At C, the wage has reached subsistence level again. The population remains constant (point C′). The population is higher at equilibrium C than it was at equilibrium A.

Imagine that the population growth curve in the right panel of Figure 2.16 shifted to the left (with fewer people being born, or more people dying, at any level of wages). Explain what would happen to living standards describing the transition to the new equilibrium.

History, instability, and growthInnovation

2.9 The Malthusian trap and long-term economic stagnation

The major long-run impact of better technology in this Malthusian world was therefore more people. The writer H. G. Wells, author of War of the Worlds, wrote in 1905 that humanity ‘spent the great gifts of science as rapidly as it got them in a mere insensate multiplication of the common life’.

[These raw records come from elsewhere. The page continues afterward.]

# Neural-network predictions for known or invented materials (not simulated directly)

Cu2MgO4 (P2/c), Mg on Cu's site by ML-r2SCAN with HSE06 band edges (remark: further charges may be stable) → (0/1-) defect level above the top of the valence band 1.05 eV
monoclinic Pt2TeSe4 (#6) by ML-r²SCAN → plasma energy 1.74 eV
Ba3Al3As5 (R-3c), O on As's site by ML-HSE (remark: further charges may be stable) → (1+/0) defect level above the top of the valence band 1.63 eV
monoclinic Be3Br2ClF3 (#12), (31-1) slab by ML-r²SCAN → E_vac − E_VBM 7.52 eV
amorphous Ge51Al43Mg6 oxynitride with 8% N by ML-HSE (remark: a learned potential made the glass) → estimated band gap including tail states 4.18 eV
monoclinic Co2Ge2P6S2O21 (#5) by ML-r2SCAN and r2SCAN+rVV10 → optical dielectric constant 2.90
triclinic B2Te4Ru3CS3 (#2) by ML-r²SCAN (remark: without LO-TO splitting) → highest optical phonon frequency at Γ 1169 1/cm
tetragonal BeCdSi2P4 (#82), Al incorporated on the Be sublattice by ML-r2SCAN with HSE06 band edges (remark: further charges may be stable) → (1+/0) defect level above the top of the valence band 2.02 eV
monoclinic KTbV4O12 (#4) by ML-r²SCAN → bulk modulus K 45.2 GPa
bilayer Mg2Ga2Se5 by ML-r2SCAN+rVV10 (remark: this method failed a lab check) → interfacial work of separation 0.250 J/m^2
PbSnO3/BaZr0.75Sn0.25O3 on KTa0.5Nb0.5O3(001) by an ML model of a dielectric-dependent hybrid with spin–orbit coupling (remark: this method failed a lab check) → valence-band edge of the first layer above that of the second layer 0.86 eV
In0.0625Ga0.9375Sb/In0.3125Al0.6875As0.5625Sb0.4375 on Al0.8125Ga0.1875Sb(001) by ML-HSE06 with spin–orbit coupling (remark: this method failed a lab check) → conduction-band edge of the second layer above that of the first layer 0.21 eV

Si0.83Al0.17O1.721N0.13 glass by ML-HSE06 (remark: a learned potential made the glass) -> estimated gap with tail states 5.4 eV
Li3VSeS3 (R3m) by ML-HSE06 -> ε_∞ 3.6
Si0.86Ta0.14O1.035N0.69 glass by an ML model of a learned potential -> specific mass 3.5 g cm⁻³
Ba0.5Sr0.5HfO3/Sr0.5Pb0.5SnO3 grown on La0.5Y0.5ScO3(001) by an ML model of a dielectric-dependent hybrid + SOC (remark: this method failed a lab check) -> conduction-band edge of Sr0.5Pb0.5SnO3 above that of Ba0.5Sr0.5HfO3 -1.8 eV
Mg2WMoO6 (#14), Si atom occupying a Mo lattice site (SiMo) by ML-r2SCAN with HSE06 band edges (remark: further charges may be stable) -> (+/0) thermodynamic transition level above the valence band edge 0.8 eV
Sc3SZn3Ga2 (#156) by ML-r2SCAN -> estimated band gap E_g 0.0 eV
HfV2Mo (Immm) by ML-r2SCAN -> bulk modulus 143 GPa
SbFeO3 (#15), (20-1) surface plane by ML-r2SCAN+U -> surface energy per unit area 0.5 J m⁻²
MgV2O6 (C2/m), W on V's site by an ML model of the study of a defect (r2SCAN, against HSE06's band edges) (remark: further charges may be stable) -> mid-gap defect formation energy in the most favourable chemical-potential limit 0.0 eV
Ba5Ag2As2S (#12) by ML-r2SCAN+rVV10 -> estimated band gap E_g 0.7 eV
amorphous S55La37Sr8 oxide by ML-HSE06 (remark: a learned potential made the glass) -> estimated gap with tail states 5.6 eV
MoBSe3 (P-3m1), F on Se's site by ML-DD-RSH-CAM (remark: further charges may be stable) -> (+/0) thermodynamic transition level above the valence band edge 0.6 eV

At the ML-r²SCAN+rVV10 level, P-3m1 MgCl2(0001) on Im-3m Mo(110) (remark: this method failed a lab check) shows a work of separation of 0.41 J/m².
At the ML-r²SCAN+rVV10 level, monoclinic ZnSiO3(110) on top of tetragonal W2B(001) (remark: this method failed a lab check) shows a work of separation of 2.43 J/m².
According to ML-r²SCAN+rVV10, hexagonal Zr(10-11) on top of high-temperature BaGeO3(001) (remark: this method failed a lab check) has a work of separation of 1.55 J/m².
At the ML-r²SCAN+rVV10 level, P4/nmm ThOTe(001) on P-4m2 Si3Ge(110) [diamond structure (100)] (remark: this method failed a lab check) shows a work of separation of 0.62 J/m².
According to ML-r²SCAN+rVV10, tetragonal Pd4S(110) on top of hexagonal Hf5Si3(10-10) (remark: this method failed a lab check) has a work of separation of 5.11 J/m².
According to ML-r²SCAN+rVV10, P4/mcc TaTe4(100) on P4/nmm PrSF(001) (remark: this method failed a lab check) has a work of separation of 0.29 J/m².
At the ML-r²SCAN+rVV10 level, body-centered cubic Li(110) on top of monoclinic TaON(100) (remark: this method failed a lab check) shows a work of separation of 2.09 J/m².
According to ML-r²SCAN+rVV10, I41/amd Sn(100) on I4/mmm Sr3Ti2O7(001) (remark: this method failed a lab check) has a work of separation of 0.65 J/m².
formula & space group & method & theoretical maximum power conversion efficiency of a 0.5 μm thick solar cell from direct absorption [%] \\
\hline
Mn2H8N8O6Sr & No. 15 & ML-r2SCAN+rVV10 shifted to the HSE06 gap & 5.0 \\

Rh$_3$Bi$_{12}$Cl$_2$ in Fddd, No. 70 | ML-r2SCAN+rVV10 | electronic density of states N(E$_F$) with SO coupling 0.266 per eV per atom
Hf$_2$Ir$_3$Ga in P6$_3$/mmc, No. 194 | ML-r2SCAN | electronic density of states N(E$_F$) with SO coupling 0.68 per eV per atom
# ML estimates for real and hypothetical materials (not first-principles results)

crystal & space group & method & remark & result \\
\hline
amorphous Si42Ta42Ti16 oxynitride with 22% N & - & ML-HSE06 & a learned potential made the glass & predicted gap with tail states 3.35 eV \\
FeScTaO$_5$ & Cmc2$_1$, no. 36 & ML-r2SCAN & without LO-TO splitting & top optical phonon 813 cm⁻¹ \\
compound & functional & remark & result \\
\hline
Fm-3m NaCl(110)/Fm-3m LiI(100) & ML-r2SCAN+rVV10 with HSE06 band edges & - & valence band step from LiI to NaCl -2.3 eV \\
Fd-3m Ca2Ta2O7(110) on P63mc GaN(11-20) & ML-r2SCAN+rVV10 with HSE06 band edges & - & valence band step from GaN to Ca2Ta2O7 0.0 eV \\
Fm-3m LaN(100)/P6_3/mmc CuScO2(11-20) & ML-r2SCAN+rVV10 with HSE06 band edges & - & valence band step from CuScO2 to LaN 0.8 eV \\
Fd-3m C(100)/P6_3mc InN(10-10) & ML-r2SCAN+rVV10 with HSE06 band edges & - & valence band step from InN to C 0.2 eV \\
Fm-3m CaSe(100) on R-3c LaAlO3(01-12) & ML-r2SCAN+rVV10 with HSE06 band edges & - & valence band step from LaAlO3 to CaSe 1.5 eV \\
R-3m RbHoSe2(0001) on P63mc ZnO(0001)A, fit 2 & ML-r2SCAN+rVV10 with HSE06 band edges & 4f levels left out & valence band step from ZnO to RbHoSe2 2.3 eV \\
Fm-3m NaBr(100)/P2_1/c La2Si2O7(001) & ML-r2SCAN+rVV10 with HSE06 band edges & - & valence band step from La2Si2O7 to NaBr 0.7 eV \\
C2/m MnPS3(001) on 4H SiC(10-10) & ML-r2SCAN+rVV10 with HSE06 band edges & - & valence band step from SiC to MnPS3 -0.6 eV \\
P6_3/mmc MoSe2(0001)/R-3c AlF3(0001) & ML-r2SCAN+rVV10 with HSE06 band edges & - & valence band step from AlF3 to MoSe2 7.0 eV \\
F-43m ZnS(110) on C2/m Al2O3(100), fit 2 & ML-r2SCAN+rVV10 with HSE06 band edges & - & valence band step from Al2O3 to ZnS 1.2 eV \\
P-4m2 InGaP2(100) [zincblende (110)] on R-3c Al2O3(01-12), fit 2 & ML-r2SCAN+rVV10 with HSE06 band edges & - & valence band step from Al2O3 to InGaP2 3.4 eV \\
Ia-3 Mg3P2(100) on F-43m BeS(111)B & ML-r2SCAN+rVV10 with HSE06 band edges & - & valence band step from BeS to Mg3P2 1.0 eV \\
crystal  symmetry  system  theory  remark  result
Ca3Mg6Al12Cd8I6O32  No. 1  -  ML-DFT (r2SCAN)  -  electronic permittivity by r2SCAN 3.32
cubic ZnRh2O4(111) grown on cubic MgAl2O4(111)  -  -  ML-r2SCAN+rVV10  this method failed a lab check  work of separation 4.45 J/m²
Tb2TiN  P63/mmc  -  ML-DFT (r2SCAN)  -  phonon-limited resistivity at 300 K 90 μΩ cm
ordered CuTe0.375Se0.125S1.5Ir  No. 2  -  ML-DFT (r2SCAN)  -  electronic permittivity 15.7
NF3  P-3  -  ML-DFT (r2SCAN)  -  hole mass 10.2 m_e
Si0.7P0.3O2.15/single-layer MoS2  -  -  ML-r2SCAN with hybrid band edges  a learned potential made the glass; this method failed a lab check  electron barrier 3.02 eV
Ti5CuBi3  No. 193  (0001) facet  ML-DFT (r2SCAN)  -  work function 3.51 eV
ZnO(10-10) contacted by WNi4  -  -  ML-r2SCAN with HSE06 band edges  this method failed a lab check  electron barrier 0.05 eV
KDyS2  No. 166  Cl(S) defect  ML-r2SCAN+rVV10 with HSE06 band edges  further charges may be stable; 4f levels left out  transition level above valence band (+1/0) 3.15 eV
KLi2CrTc2Sb4O16  No. 2  -  ML-DFT (r2SCAN)  -  predicted band gap 1.16 eV
CuAu(101) on V-ended V3Si(111) (A15 structure)  -  -  ML-r2SCAN+rVV10  this method failed a lab check  work of separation 3.34 J/m²
WBe5  No. 216  (1 1 0) facet  ML-DFT (r2SCAN)  -  surface energy 2.91 J/m2
TaTiAl3Sb2O14  P21  -  ML-PBE0  -  energy of formation -2.58 eV/atom
Y3Ru2Si3  No. 63  (1 3 0) facet  ML-DFT (r2SCAN)  -  surface energy 1.46 J/m2
Be0.6Mg0.4O0.73N0.18/GaN  -  -  ML-r2SCAN with hybrid band edges  a learned potential made the glass; this method failed a lab check  electron barrier 1.67 eV
NiTe  No. 166  (0001) facet  ML-RPBE  -  adsorption energy of N by RPBE 2.44 eV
{"formula": "Zr₄As₂O₁₃", "sg": "C2, monoclinic", "case": "(11-1) slab", "xc": "ML-DFT (r2SCAN)", "isotropic part of the surface stress tensor (positive for tension) [N/m]": 1.74}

Surrogate-model predictions for real and hypothetical materials (not first-principles results)

crystal, symmetry, functional, resistivity ρ at 300 K [uOhm cm]
NiMoTi2, "P4/mmm, No. 123", ML-r2SCAN meta-GGA, 23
Output of a DFT surrogate for known or invented materials (not simulated directly).

FrBiCl4 [No. 190] / ML-r²SCAN shifted to the HSE06 gap + spin-orbit coupling / energy at which direct absorption first reaches 10 per micrometre 3.43 eV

Machine-learning estimates for possibly hypothetical materials.

According to ML-DFT-r2SCAN, Ru and Lu on each other's sites in Lu15RuW8O48 [P2] (charge: 0) has a total energy change on exchanging the positions of two nearby atoms of 1.83 eV.
At the ML-r2SCAN+rVV10 level, a Sn(100) contact to MoTe2 monolayer shows a rigid work of separation of 0.42 J/m2.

Neural-network predictions for possibly hypothetical materials (not simulated directly).

With ML-r²SCAN, we obtain for Sr4Zr3TiO12 in P4/mmm an atomic volume of 13.8 Å^3/atom.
crystal; functional; remark; formation energy [eV/atom]
a-As12Te16Se72; ML-r2SCAN+rVV10; a learned potential made the glass; 0.07
a-Al0.84Si0.11Ba0.05O0.863N0.445; ML-r2SCAN+rVV10; a learned potential made the glass; -2.50
amorphous Ca48Si42Al10 oxide; ML-r2SCAN+rVV10; a learned potential made the glass; -3.23
amorphous 59In2O3-41P2O5 (mol%); ML-r2SCAN+rVV10; a learned potential made the glass; -2.17
a-Si0.52Y0.4B0.08O1.032N0.486; ML-r2SCAN+rVV10; a learned potential made the glass; -2.68
amorphous 50Al2O3-41.3SiO2-8.7Nb2O5 (mol%); ML-r2SCAN+rVV10; a learned potential made the glass; -3.08
amorphous N39H23Si19C19 at 2.621 g/cm³; ML-r2SCAN+rVV10; a learned potential made the glass; -0.58
amorphous W38Mo58N4; ML-r2SCAN; a learned potential made the glass; 0.34
amorphous Ti85La9Al6 oxide; ML-r2SCAN+rVV10; a learned potential made the glass; -3.36
Mg34Ta27B39 metallic glass; ML-r2SCAN; a learned potential made the glass; -0.07
amorphous 37.4In2O3-25.2Ga2O3-26ZnO-11.4SnO2 (mol%); ML-r2SCAN+rVV10; a learned potential made the glass; -1.82
a-Ge11Te43Se46; ML-r2SCAN+rVV10; a learned potential made the glass; 0.01
amorphous Hf36C31H12N21 at 2.388 g/cm³; ML-r2SCAN+rVV10; a learned potential made the glass; -1.02
amorphous 60Al2O3-33.6GeO2-6.4SrO (mol%); ML-r2SCAN+rVV10; a learned potential made the glass; -2.86
amorphous 52Nb2O5-48La2O3 (mol%); ML-r2SCAN+rVV10; a learned potential made the glass; -3.34
amorphous Ga27La11Ge10Te52; ML-r2SCAN+rVV10; a learned potential made the glass; -0.45
Fe79Ta9P12 metallic glass; ML-r2SCAN; a learned potential made the glass; -0.03
amorphous 25.8Bi2O3-44BaO-30.2PbO (mol%); ML-r2SCAN+rVV10; a learned potential made the glass; -1.80
a-Ta22N78 (2.895 g/cc); ML-r2SCAN+rVV10; a learned potential made the glass; -0.47
amorphous 75ZnO-25TeO2 (mol%); ML-r2SCAN+rVV10; a learned potential made the glass; -1.49
amorphous 73SnO2-27WO3 (mol%); ML-r2SCAN+rVV10; a learned potential made the glass; -1.86
a-Si10Sb38Se52; ML-r2SCAN+rVV10; a learned potential made the glass; -0.19
amorphous 55P2O5-45TiO2 (mol%); ML-r2SCAN+rVV10; a learned potential made the glass; -2.57
Al54Hf12Si34 metallic glass; ML-r2SCAN; a learned potential made the glass; -0.02
amorphous 81ZrO2-14.9Al2O3-4.2Y2O3 (mol%); ML-r2SCAN+rVV10; a learned potential made the glass; -3.58
amorphous Zn41Sb28Te20S11; ML-r2SCAN+rVV10; a learned potential made the glass; -0.29
a-Si0.57Al0.28Y0.15O0.766N0.679; ML-r2SCAN+rVV10; a learned potential made the glass; -2.23
amorphous 90.5B2O3·9.5WO3; ML-r2SCAN+rVV10; a learned potential made the glass; -2.54
amorphous 67.5SnO2-19.2In2O3-13.2Al2O3 (mol%); ML-r2SCAN+rVV10; a learned potential made the glass; -2.02
amorphous 47.5Ta2O5-36.1SiO2-12.3La2O3-4.1Nb2O5 (mol%); ML-r2SCAN+rVV10; a learned potential made the glass; -3.12
a-Si0.93Ge0.07O1.217N0.522; ML-r2SCAN+rVV10; a learned potential made the glass; -2.22
a-Ge8Si70As22; ML-r2SCAN+rVV10; a learned potential made the glass; 0.11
Machine-learning estimates (not first-principles results)

Task: estimate the ML-r2SCAN+rVV10 result for GaYSnOx glass (Ga:Y:Sn = 49:43:8) (remark: a learned potential made the glass).
Answer: Young's modulus 114 GPa

Q: What does ML-r2SCAN+rVV10 give for monolayer MoS2 on Ru(10-11)?
A: The unrelaxed work of separation is 1.9 J/m².

Q: What does ML-r2SCAN+rVV10 give for AlInN₂(010) [wurtzite (10-10)] grown on Pd₃B(010) (remark: this method failed a lab check)?
A: The work of separation is 2.6 J/m².

Task: estimate the ML-RPBE result for NbLa₃O₇(110) surface (Cmcm, No. 63).
Answer: adsorption energy of N by RPBE 1.9 eV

{"formula": "ScAu4Zn3", "sg": "Fmmm", "xc": "ML-r2SCAN", "RMS Fermi velocity [×10⁵ m/s]": 8}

Machine-learning estimates for possibly hypothetical materials:

ML-r2SCAN+rVV10 with HSE06 band edges gives the TiC(100)/arsenene monolayer contact (remark: this method failed a lab check) a barrier height Φ_Bn of 0.7 eV.

ML-r2SCAN+rVV10 with HSE06 band edges predicts that the Re(0001)/SnS monolayer contact (remark: this method failed a lab check) has a barrier height Φ_Bn of 0.9 eV.

ML-r2SCAN+rVV10 with HSE06 band edges predicts that the Sn(101)/GeS monolayer contact (remark: this method failed a lab check) has a barrier height Φ_Bn of 1.0 eV.

ML-r2SCAN+rVV10 with HSE06 band edges gives the NbC(100)/GaSe monolayer contact (remark: this method failed a lab check) a barrier height Φ_Bn of 0.4 eV.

Estimates from a network trained on simulations for possibly hypothetical materials (not first-principles results).

At the ML-DFT (r2SCAN) level, Ca3RhZn in Pmmn shows a modulus of elasticity in shear of 16 GPa.
According to ML-DFT (r2SCAN), Pd4CuZn3 in I4/mmm has an incompressibility of 164 GPa.
At the ML-DFT (r2SCAN) level, the (1 0 3) tetragonal AlGe5Pa2 surface in P4/mmm, #123 shows an E_surf of 1.1 J/m².
According to ML-hybrid DFT (HSE06), a thulium substitutional on palladium in Mg1 O3 Pd2 in No. 44 (remark: further charges may be stable; 4f levels left out) has a (0/+) level relative to the valence band maximum of 1.5 eV.
At the ML-hybrid DFT (HSE06) level, Cu vacancy in Cu2CdSnS4 in I-4 (remark: further charges may be stable) shows a (-/0) level relative to the valence band maximum of 0.0 eV.
According to ML-DFT (r2SCAN), CaAuAlGe2 in I-4m2 has a ħω_p of 3.9 eV.
According to ML-HSE06, on the structure from r2SCAN, monoclinic Ag2HgO2Se2Si in C2, #5 has a high-frequency dielectric constant (HSE06) of 5.7.
At the ML-DFT (r2SCAN) level, orthorhombic Ba4Cu2SbZn in Immm, #71 shows a predicted bandgap of 0.0 eV.
According to ML-r2SCAN+U+rVV10, monoclinic AlF8Fe2 in Cm, #8 has a hole effective mass m_p* of 36 m0.
According to ML-hybrid DFT (HSE06), a Li atom occupying a Sr lattice site (Li_Sr) in monoclinic P2SiSr in C2/c, #15 (remark: further charges may be stable) has a (-/0) level relative to the valence band maximum of 0.2 eV.
According to ML-DFT (r2SCAN), monoclinic GaRu2U3 in P2_1/c, #14 has an enthalpy of formation of -0.3 eV atom⁻¹.
According to ML-RPBE, the (001) surface of V3Mo2Fe in P4/mmm has an E_ads of OH (RPBE) of -1.5 eV.
According to ML-DFT (r2SCAN), triclinic AsCdGeSbSn in P1, #1 (remark: without LO-TO splitting) has a maximum zone-center phonon frequency (no LO-TO splitting) of 231 1/cm.
At the ML-r2SCAN+U and HSE06 level, CsMoTcO7 in Pmn21 shows a static ε_r of 8.
At the ML-DFT (r2SCAN) level, a-Si-Sr-O-N (cation ratio Si:Sr = 90:10, N/(N+O) = 0.28) (remark: a learned potential made the glass) shows a predicted band gap (tail states included) of 3.5 eV.
At the ML-DFT (r2SCAN) level, a-SiScOx (Si:Sc = 68:32) (remark: a learned potential made the glass) shows a predicted band gap (tail states included) of 4.3 eV.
According to ML-r2SCAN+rVV10, bilayer TiTaS4 (remark: this method failed a lab check) has a separation energy per unit area of 0.339 J m-2.
At the ML-r2SCAN+rVV10 level, germanium disulfide (001) (P2_1/c) with a Si3Ge(210) (P-4m2) [diamond structure (310)] overlayer (remark: this method failed a lab check) shows a work of separation per unit area of 0.70 J m-2.
At the ML-r2SCAN+rVV10 level, the tellurium–molybdenum anti-site defect pair in trigonal MoAs2Te2 (space group P3m1) (charge: 0) shows a site-exchange energy for two neighboring atoms of 4.69 eV.
At the ML-r2SCAN+rVV10 level, triclinic C7H8CuIBr2O2 (space group P-1) shows an effective mass of electrons of 4.9 m0.
According to ML-r2SCAN+rVV10, amorphous Co51La38Pb11 oxide (remark: a learned potential made the glass) has a mass density of 6.37 g/cc.
At the ML-r2SCAN meta-GGA level, cubic Sc2O (space group Fd-3m) shows an intrinsic resistivity at 300 K of 81 μΩ-cm.
At the ML-r2SCAN+rVV10 with HSE06 band edges level, Ga vacancy in GaO2 (space group P1) (remark: further charges may be stable) shows a transition level ε(0/1-) measured from the VBM of 1.56 eV.
According to ML-HSE06 hybrid DFT, Ga15Sn8PO32 (space group P1) has a predicted energy band gap of 2.95 eV.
Compound, Symmetry, System, Functional, Remark, Result
RbTa4N7, "Pnma, no. 62", -, ML-DFT (r2SCAN), -, mean vibrational frequency 374 cm⁻¹
La9Ag3Sb4Pt6Rh, P3m1, -, ML-DFT (r2SCAN), -, interband contribution to ε_2 at 1.5 eV 19.6
Ra2Ca4Nb3As3O9, "Cmcm, no. 63", -, ML-r2SCAN shifted to the HSE06 gap, -, α_direct at λ = 589 nm 9.2 per μm
CaCd3Si4O12, "R3, no. 146", -, "ML-HSE06, on the structure from r2SCAN+U, of the electrons alone, at long wavelengths", -, n_max − n_min 0.019
NaAg2SbBr6, "R-3, no. 148", -, ML-r2SCAN+rVV10 shifted to the HSE06 gap, -, refractive index n (λ = 589 nm) 2.30
CsNaHfBr6, "P-31c, no. 163", -, ML-r2SCAN+SOC, -, α (VB spin splitting) 0.0000 eV Å
AlNbO4, "C2/m, no. 12", "Al on the Nb site (AlNb), in the growth that favours it most", ML-r2SCAN with HSE06 band edges, further charges may be stable, E_form at the VBM (q = +1) 1.62 eV
C20H23Br3O6Pb2, P1, -, ML-r2SCAN+rVV10 shifted to the HSE06 gap, -, ideal solar cell efficiency for a 0.5 μm thick absorber with direct absorption only 0.0 %
Ca2ZnO3, "P-3m1, no. 164", -, ML-r2SCAN+U shifted to the HSE06 gap, -, refractive index n in the crystallographic c direction at λ = 589 nm 1.94
TlP3O8, "P21/m, no. 11", at 300 K, ML-DFT (r2SCAN), -, volumetric specific heat at constant volume 1.76 MJ/(m³ K)
GaVAs2O7, "C2, no. 5", -, ML-r2SCAN+U, -, energy separation to the next valence band of the same spin 0.119 eV
LiNi2(SeO3)2(OH), P21/c, -, ML-r2SCAN shifted to the HSE06 gap, -, threshold energy for direct absorption of 10 per micrometer 5.50 eV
According to ML-r²SCAN, orthorhombic Y₆Ru₅Sr (Immm) has an unscreened plasma frequency of 3.98 eV. According to ML-r2SCAN+rVV10 with HSE06 band edges, Mn on Fe's site in K3Fe2As3 (P21/m) (remark: further charges may be stable) has a donor level (+1/0) above Ev of 0.33 eV.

{"compound": "AlCu2Ta(11-20) slab", "space_group": "P3m1", "method": "ML-RPBE", "WF [eV]": 4.62}
{"compound": "R3m InGaZnO4(11-20) on F-43m CdS(111)A", "method": "ML-r2SCAN+rVV10 with HSE06 band edges", "valence band offset (InGaZnO4 relative to CdS) [eV]": -0.85}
{"formula": "Mo5Al3", "sg": "I4/mcm", "case": "(211) surface", "xc": "ML-DFT-PBEsol", "surface energy [J/m²]": 2.7}
{"formula": "TiNb", "sg": "Pm-3m", "xc": "ML-DFT-PBEsol", "bulk modulus [GPa]": 145}
{"formula": "Pd(111)/Sr-terminated SrSnO3(010) (orthorhombic perovskite structure) interface", "xc": "ML-r2SCAN+rVV10 with HSE06 band edges", "electron barrier [eV]": 1.1}
{"formula": "CsTmHgS3", "sg": "Cmcm", "case": "(010) facet", "xc": "ML-r2SCAN+rVV10", "remark": "4f levels left out", "ionization potential [eV]": 3.1}
{"formula": "Tl2CeBr2Cl4", "sg": "C2/m", "xc": "ML-hybrid DFT (HSE06)", "predicted band gap [eV]": 2.5}
{"formula": "CuBe", "sg": "P4/mmm", "xc": "ML-DFT (r2SCAN)", "bulk modulus [GPa]": 155}
{"formula": "MnCoSi4", "sg": "I4/mcm", "xc": "ML-DFT (r2SCAN)", "shear modulus [GPa]": 107}
{"formula": "K(110) on LaAlO3(10−14) (rhombohedral perovskite structure)", "xc": "ML-r2SCAN+rVV10", "remark": "this method failed a lab check", "work of separation [J/m²]": 0.5}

So we now have a possible explanation of the long, flat portion of the hockey stick. Human beings periodically invented better ways of making things, both in agriculture and in industry, and this periodically raised the incomes of farmers and employees above subsistence. The Malthusian interpretation was that higher real wages led young couples to marry earlier and have more children, and they also led to lower death rates. Population growth eventually forced real wages back to subsistence levels, which might explain why China and India, with relatively sophisticated economies at the time, ended up with large populations but—until recently—very low incomes.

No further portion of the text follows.